Important lessons to take away from BNP Paribas' record settlement

Yahoo Finance

French bank BNP Paribas agreed to plead guilty to criminal charges and pay nearly $9 billion for violating U.S. economic sanctions Monday. Federal officials said the settlement marked the first time a major bank agreed to "large-scale systematic violations of U.S. economic sanctions," according to USA Today.

Shares of BNP Paribas rose 4% after BNP's CFO Lars Machenil said on a conference call that the bank would still pay a dividend to shareholders and the penalty would not endanger its capital cushion or curtail important operations around the world, notes Yahoo Finance's Mike Santoli.

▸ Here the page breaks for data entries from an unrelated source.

Simulation summary

We ran r²SCAN+rVV10 on Se-for-S substitution in a freestanding 2H-phase MoS2 monolayer (remark: a lower bound, as the guest's own compounds aren't counted; not checked against measurements) and found that its formation energy when neutral (Mo-rich, with Se from solid Se) is -1.02 eV and its formation energy when neutral (S-rich, with Se from solid Se) is 0.36 eV.
We ran r²SCAN ΔSCF on r²SCAN+rVV10 geometries on a surface O atom (bonded to 3 In, and to Hf of the adsorbate; 0.1 Å above the adsorbate-free surface's top heavy atom) beside the adsorbed product of the step HfCl4 → HfCl3* + Cl* on (111)-oriented bixbyite In2O3 with a bare surface (surface coverage 0.56 nm⁻²) (remark: its lab check passed, but had no case like this; the product may have lower forms) and found that its core-level O 1s binding energy (from the vacuum level of the adsorbate-free surface, calibrated to one measured line) is 534.78 eV, its core-level O 1s binding-energy shift (relative to the substrate's own line) is -0.16 eV, its initial-state part of the O 1s shift (relative to the substrate's own line) is -0.30 eV and its final-state (screening) part of the O 1s shift (relative to the substrate's own line) is 0.14 eV.
We ran detailed balance with unit sticking on r²SCAN+rVV10//rev-vdW-DF2 on iPr-dad adsorbed on Ni-terminated δ-Ni2Si(100) (axes b < a < c) (iPr-dad: 1,4-diisopropyl-1,4-diazabutadiene) (remark: the same calculation in rev-vdW-DF2 missed its lab check on binding energies) and found that its log10 of the desorption rate constant in s⁻¹ (200 °C) is -12.6, its log10 of the desorption rate constant in s⁻¹ (300 °C) is -7.0 and its log10 of the desorption rate constant in s⁻¹ (400 °C) is -3.0.
When chlorotrimethylsilane adsorbed on bare Cu(111) (0.88 nm² cell, gas at 10 Pa) is calculated with transition-state theory on optB88-vdW//r²SCAN+rVV10 (remark: not checked against measurements), the log10 of the equilibrium fractional coverage by the intact molecule, ignoring reactions (250 °C) is -6.9.
When a single W adatom at a close-packed step of Ag(100) is calculated with PBEsol (remark: the same calculation in r2SCAN+rVV10 missed its lab check on metal adatoms; the adatom is metastable, as it's lower once it enters or rearranges the surface), the adsorption energy at the step's foot, from the free atom (negative if bound) is -3.784 eV.
When an O atom (bonded to 3 In and 1 Ga; 3.99 Å from the defect) at interstitial H (charge +1; as a hydroxyl; nearest metals In at 2.6 Å, In at 2.8 Å, In at 2.9 Å, In at 3.0 Å and Ga at 3.1 Å) in amorphous In-Ga-Zn oxide (In:Ga:Zn = 2:2:1) is calculated with r²SCAN (remark: not checked against measurements; a learned potential made the glass; without the cell's charged background, about 0.2 eV higher per unit of positive charge; with the core hole its sign may differ), the initial-state O 1s binding-energy shift (relative to its element's mean in the defect-free film) is 0.10 eV and the initial-state O 1s binding-energy shift (relative to the same atom without the defect) is 0.26 eV.
When the dissociation of cyclo[CH2CH2CH2CHCHCH]* into chd* and H* on the Ru(0001) surface (chd: 1,3-cyclohexadiene) is calculated with rev-vdW-DF2 (remark: not checked against measurements), the reaction energy (each species adsorbed separately) is -0.26 eV.
We ran RPBE + Boltzmann transport with electron-phonon scattering on Ta [Im-3m] and found that its phonon-limited resistivity at 295 K is 14.0 μΩ cm and its electron mean free path at 295 K, as ρλ over the phonon-limited resistivity is 3.14 nm.
We ran PBEsol + Boltzmann transport with a constant mean free path on tetragonal SrIrGe3 [I4mm] (cell and coordinates from the r²SCAN meta-GGA) (remark: not checked against measurements) and found that its transverse orbital magnetoresistance Δρ/ρ (averaged over three axes, with field times mean free path at 100 T nm) is 0.79 %, its transverse orbital magnetoresistance Δρ/ρ (averaged over three axes, with field times mean free path at 1000 T nm) is 30 %, its longitudinal orbital magnetoresistance Δρ/ρ (averaged over three axes, with field times mean free path at 100 T nm) is 0.32 % and its longitudinal orbital magnetoresistance Δρ/ρ (averaged over three axes, with field times mean free path at 1000 T nm) is 11 %.
When the aqueous conversion of [CaCl(OH)(H2O)5] (distorted pentagonal bipyramidal, singlet) to [CaCl(OH)(H2O)4] (octahedral, singlet) (balancing H2O in the liquid state) is calculated with r²SCAN-D4/SMD//B3LYP-D4 with no outer waters (remark: not checked against measurements), the standard Gibbs energy change at 25 °C is -2.7 kJ/mol.
We ran DD-r²SCAN on Al on Si's site in α-quartz SiO2 [P3221] (net spin 2 μB at charge +1 and 1 μB at charge 0) (remark: the carrier changes its orbital on the way; from an extrapolated curve; such barriers missed their lab check, and real ones can be far lower) and found that its classical capture barrier from the configuration-coordinate curves (hole capture at charge 0) is 0.02 eV.
When an O atom (neighbours Ga at 1.92 Å (which has 4 O), Ga at 1.95 Å (4 O), Zn at 2.03 Å (4 O), Zn at 2.10 Å (4 O); 3.13 Å from the defect) at an O vacancy (charge +1; the missing O was bonded to 2 Ga and 1 Zn; nearest metals Ga at 1.8 Å, Zn at 2.0 Å, Ga at 2.7 Å, Ga at 3.5 Å and Ga at 3.6 Å) in amorphous Ga-Zn-O with Ga:Zn = 1:1 is calculated with HSE06 on r²SCAN geometries (remark: not checked against measurements; a learned potential made the glass; this form is never the stable one in HSE06), the isotropic ¹⁷O hyperfine coupling is -28.1 MHz, the principal ¹⁷O hyperfine value (smallest in size) is -18.7 MHz, the principal ¹⁷O hyperfine value (middle in size) is -19.0 MHz and the principal ¹⁷O hyperfine value (largest in size) is -46.5 MHz.
We ran ωB97M-V/SMD//B3LYP-D4 on Si-Ge bond rupture by the HF2⁻ anion in aqueous media for the native-oxide-capped SiGe cluster model Si(OSiH3)(GeH3)2-GeH3 (with 3 extra explicit water molecules and 1 M etchant, via an associative route) (remark: this method missed its lab check; rough, as its top isn't a saddle; ωB97M-V's barriers for Ge and SiGe are far above those from measured etch rates) and found that its Gibbs energy barrier at 25 °C (largest rise from the reactants or any minimum reached first) is 55.6 kJ/mol, its log10 of the Eyring rate per bond in s⁻¹ (25 °C, 1 mol/L of etchant) is 3.1 and its log10 of the second-order Eyring rate constant per bond in L mol⁻¹ s⁻¹ (25 °C, dilute limit) is 3.1.
We ran ωB97X-D3(BJ) on gaseous SnMe3(Me-amd)⁺ (doublet, cation of: (N,N'-dimethylacetamidinato)trimethyltin) and found that its Hirshfeld spin population on the N,N'-dimethylacetamidinato ligand is 0.98.
When the gas-phase dissociation Ir(O)H → IrH + O is calculated with PBE0-D3(BJ)//ωB97X-D3(BJ) (remark: not checked against measurements), the bond dissociation energy at 0 K is 4.61 eV.
When the SiF3-OGe(OH)3 + OH⁻ reaction (aqueous, Si-O cleavage, SiGe oxide cluster model) (with 3 extra explicit water molecules and 1 M etchant, via an associative route) is calculated with LC-ωPBE-D3(BJ)/SMD//B3LYP-D4 (remark: this method missed its lab check; the change with temperature is unreliable), the log10 of the Eyring rate per bond in s⁻¹ (80 °C, 1 mol/L of etchant) is 4.0.
When an O(Hf)3 dangling-bond defect near the a-HfO2/ML-WS2 interface (distance from interface 2 into the amorphous HfO2: 1.5 Å) is calculated with TASK (remark: one site in one model; one charge is only metastable; the same calculation in HSE06 missed its lab check), the transition level above valence band of monolayer WS2 (0/-1) is -0.22 eV.
When gaseous CrO⁻ (sextet, anion of: chromium monoxide) is calculated with r²SCAN-D4//ωB97X-D3(BJ) (remark: a ground state's spin is unsure), the electronic energy of the quartet relative to the sextet is 0.37 eV.
When a Ru atom occupying a Ga lattice site in zinc-blende GaP (under the most favourable growth conditions for the dopant, Δμ_Ru = -0.64 eV and Δμ_Ga = -0.34 eV relative to the elemental phases) is calculated with r²SCAN with HSE06 band edges (remark: the defect may not keep this charge in a larger cell; not checked against measurements), the formation energy with Fermi level at valence band top (charge -3) is 8.23 eV.
We ran r²SCAN+rVV10 on Y-doped monoclinic HfO2 (P21/c) with Y on 6.25% of cation sites and charge-compensating vacancies on 1.56% of O sites (epitaxial constraint: polar phase (111), biaxial strain +2%, orientation of lowest energy for this phase, 1 SQS, Hf30Y2O63) and found that its volume per cation site is 33.52 Å³ and its mean in-plane stress (positive if tensile) is -2.5 GPa.
When polar orthorhombic (Pca21) Hf0.5Zr0.5O2 with La on 6.25% of the cation sites and compensating vacancies on 1.56% of the O sites ((111)-oriented film at -1% biaxial strain, single Hf15Zr15La2O63 special quasirandom structure, lowest unconstrained polarization-switching path found for 32 formula units) is calculated with r²SCAN+rVV10, the volume per cation site (at the transition state) is 33.56 Å³ and the calculated band gap (at the transition state) is 4.12 eV.
We ran HSE06-D3(BJ)//r²SCAN+rVV10 on the reaction Mo(cht)(CO)3 → Mo(cht)(CO)2* + CO (Mo(cht)(CO)3 = tricarbonyl(cycloheptatriene)molybdenum) on β-Si3N4(0001) with 6.0 OH and 6.0 NH per nm² (1.50 nm² cell) (remark: r2SCAN+rVV10 missed its lab check on barriers; a higher saddle may lie on the way; the slab has a lower form) and found that its activation barrier (from the adsorbed state) is 1.55 eV and its transition-state energy (relative to the separated reactants) is 0.72 eV.
When the gas-phase dissociation Hf(tBu)(OMe)3 → Hf(OMe)3 + tBu is calculated with r²SCAN-D4//ωB97X-D3(BJ) (remark: not checked against measurements), the bond dissociation energy at 0 K is 2.61 eV.
We ran r²SCAN-D4//ωB97X-D3(BJ) on the gas-phase dissociation AlS → Al + S (remark: not checked against measurements) and found that its bond dissociation energy at 0 K is 4.40 eV.
We ran r²SCAN on interfacial Ru at coincident Mo(110)/TiN(001) (one impurity atom per 0.84 nm², near-coincidence match of 12:10 surface cells, in-plane rotation 26.2°, misfit accommodated by straining TiN -1.9% and -4.1%) (remark: not checked against measurements; an idealized interface, with no sites tried inside the TiN) and found that its segregation energy from a substitutional site in bulk Mo (negative if bound) (most stable site) is -0.84 eV.
When the gas-phase DEA channel BO(OH) + e⁻ → BO⁻ + OH is calculated with CCSD(T)//ωB97X-D3(BJ) (remark: not checked against measurements), the thermochemical threshold energy at 0 K is 3.53 eV.
When an O vacancy with added F near the interface of amorphous Al2O3 on amorphous InGaZn4O7 (0.4 Å into the amorphous Al2O3 from interface 2) is calculated with HSE06 (remark: one site in one model; a nearby site is lower; a lower state of another sort isn't counted; includes a wider rearrangement of the stack; an unsure charge correction; a lower structure may be missing; not checked against measurements), the passivation reaction energy (negative if exothermic) exchanging atoms with F2 molecules (Fermi level at mid-gap of amorphous InGaZn4O7) is -3.06 eV and the passivation reaction energy (negative if exothermic) from HF, releasing 1/2 H2 (Fermi level at mid-gap of amorphous InGaZn4O7) is -0.15 eV.
When an O vacancy near the interface of amorphous Al2O3 on bixbyite In2O3(001) (5.2 Å into the amorphous Al2O3 from interface 1, total charge +1, reaction: H in the O vacancy → the vacancy + H on a nearby anion) is calculated with HISS + transition-state theory with a kT/h prefactor (remark: one path at one site in one model; may include a change elsewhere in the stack; not checked against measurements), the log10 of the zero-point-corrected forward rate per second (at 125 °C) is -18.9 and the log10 of the zero-point-corrected forward rate per second (at 400 °C) is -5.6.
When a surface O atom (bonded to Hf, and to Mo of the adsorbate; accepting an H bond from O; 0.1 Å above the adsorbate-free surface's top heavy atom) beside the adsorbed product of the step O-MoO2Cl* + H2O → O-MoO2(OH)* + HCl (earlier: MoO2Cl2 binds at O-H and loses Cl as HCl) on monoclinic HfO2(-111) hydroxylated to 2.3 bridged and 2.3 terminal OH groups/nm² (surface coverage 0.76 nm⁻²) is calculated with PBEsol ΔSCF on r²SCAN+rVV10 geometries (remark: its lab check passed, but had no case like this; the product may have lower forms), the core-level O 1s binding energy (from the vacuum level of the adsorbate-free surface, calibrated to one measured line) is 536.32 eV and the core-level O 1s binding-energy shift (relative to the substrate's own line) is 0.97 eV.
We ran r²SCAN+rVV10 on polar orthorhombic (Pca21) HfO2 with Ga on 18.8% of the cation sites and compensating vacancies on 4.69% of the O sites (fully relaxed, single Hf26Ga6O61 SQS) and found that its mean Born effective charge of Ga is 3.38 e, its mean Born effective charge of Hf is 5.10 e and its mean Born effective charge of O is -2.50 e.
We ran HISS on V_O–2H complex near the interface of a-Al2O3 on a-InGaZnO4 (distance from interface 1 into the amorphous InGaZnO4: 6.4 Å) (remark: one site in one model; shallow levels aren't counted; the passivant doesn't stay bonded at the defect; includes a wider rearrangement of the stack; its depth differs with its charge) and found that its stable charge with the Fermi level at the VBM of amorphous InGaZnO4 is 4 e and its stable charge with the Fermi level at the CBM of amorphous InGaZnO4 is 2 e.
We ran HISS on a Ga vacancy near the interface of Al2O3 on GaN(0001) (0.8 Å into the GaN from interface 1, the Ga face, (0001), of GaN against Al2O3, at a site bonded to 3 N + 1 O) (remark: one site in one model; includes a wider rearrangement of the stack; not converged with the cell's size; a broken-symmetry spin state; the same calculation in HSE06 missed its lab check) and found that its effective correlation energy U (charge -1) is 0.49 eV.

Also, "it's been so known for so long that there was going to be a fine in this area of $9 billion that the market basically got accommodated to the idea," says Santoli. Because investors knew the blow was coming they were able to "flinch in advance," and now that the news is out there and the effect calculable investors are okay with it.

BNP Paribas, the largest bank in France, made $6.5 billion in profits last year and has $2.5 trillion in assets.

U.S. authorities began investigating BNP Paribas in 2010. Officials dug up evidence that the bank had processed (and deliberately disguised) financial transactions for Iran, Sudan and Cuba -- countries that are blacklisted by the U.S. government.

Finally -- a real lesson to come out of this: be careful what you put in your emails. "Once again, excessively honest emails about bad business practices really was what you could BNP on with this," says Santoli.